This is a rush transcript of "Special Report With Brit Hume" from August 28, 2008. This copy may not be in its final form and may be updated.


BILL BURTON, OBAMA CAMPAIGN SPOKESMAN: I'm not going to apologize for the ent husiasm in our campaign. We're going to be out there — Barack Obama will accept the nomination with 80,000 Americans waving American flags out at Mile High stadium.

And this is in contrast to John McCain who is going to be in Minneapolis, surrounded by his lobbyist friends.


BRIT HUME, HOST: And so you see, Americans, this grand venue here with this magnificent stage and 80,000 people in attendance is simply a function of the enthusiasm among Barack Obama supporters and the felt need, as you can see in those vast seats there, to get them all into the stadium, or at least as many as possible, so they can hear what we're now being told is going to be not a boring or rhetorical flight, but instead a workmanlike speech.
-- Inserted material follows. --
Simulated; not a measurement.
{"formula": "AuIBr", "space_group": "P-1", "property": "Bader charges", "method": {"name": "r²SCAN+rVV10, with Bader's analysis of the density", "program": "our DFT code", "known_error": "In our tests on over 100 crystals, our DFT code's and VASP's mean charges of an element differed by 0.01 e in the median, and by about 0.3 e at most, in perchlorates, where our DFT code's match a calculation with all the electrons."}, "notes": ["A Bader charge is not an oxidation state: in a salt it's usually smaller, and in an alloy it also counts how the atoms share the space.", "Our own script averages the atoms' charges, and gives any maximum of the density on a bond between two like atoms of a non-metal or metalloid to those atoms.", "Electrons between the atoms, as in an electride, count as an atom's unless the density has a maximum there.", "The values leave out spin–orbit coupling."], "caution": "The crystal's structure or ground state is in some doubt; see the notes after the results.", "structure": {"cell": {"a": 4.333, "b": 6.595, "c": 6.879, "alpha": 81.84, "beta": 84.08, "gamma": 76.37}, "sites": [["Au", "2i", 0.256, 0.0058, 0.2475], ["I", "2i", 0.2731, 0.2793, 0.9253], ["Br", "2i", 0.2209, 0.7493, 0.5635]], "relaxed_in": "r²SCAN+rVV10", "starting_structure": "a guess, made by putting other elements into another crystal's structure, and relaxing or resizing it with learned potentials"}, "values": {"mean_charges_e": {"Au": 0.26, "I": 0.04, "Br": -0.3}, "mean_basin_volumes_Å3": {"Au": 23.5, "I": 37.6, "Br": 33.2}}, "ground_state": {"method": "r²SCAN+rVV10", "program": "our DFT code", "energy_above_hull_meV_per_atom": 30, "magnetic_order": "none"}, "notes_on_the_results": {"notes": ["The remaining notes are on the crystal's structure and ground state.", "In our runs, under 1% of the halogen-rich crystals that began from a measured structure were metals without moments. So the real crystal may distort, split its valences or take moments, and have a gap, though HSE06 seldom opened one in such a metal's own structure."]}, "run_times": {"this_property": ["Our DFT code, r²SCAN+rVV10 single point with Bader charges (6 atoms, 540 k-points): 25 s on 16 vCPUs (Intel Xeon)."]}}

Some thoughts on all this now from Mort Kondracke, Executive Editor of Roll Call, Bill Kristol, Editor of The Weekly Standard, Mara Liasson, National Political Correspondent of National Public Radio, and Fred Barnes, Executive Editor of The Weekly Standard, FOX News contributors all.

Mort, reflect with me a little bit here. When the planning was done to have this venue for this night, do you really think it was originally for the purpose of a workmanlike speech?

MORT KONDRACKE, EXECUTIVE EDITOR, ROLL CALL: No. I mean, look, Obama is going to deliver his usual eloquent, soaring speech. But what he's got to do —

HUME: We're told he's not.

KONDRACKE: No, he's going to do it. Fred and I were at a breakfast this morning with David Axelrod, and David is the high command, and they said eloquent it will be, as usual.

But in addition to that, what he has to do is paint a vivid picture of how his economic plan relates specifically to the average person. Now, it's not going to be a state of the union message with a lot of itemization, but somehow he has to link those things and make them vivid. Exactly how he's going to do it, I do not know.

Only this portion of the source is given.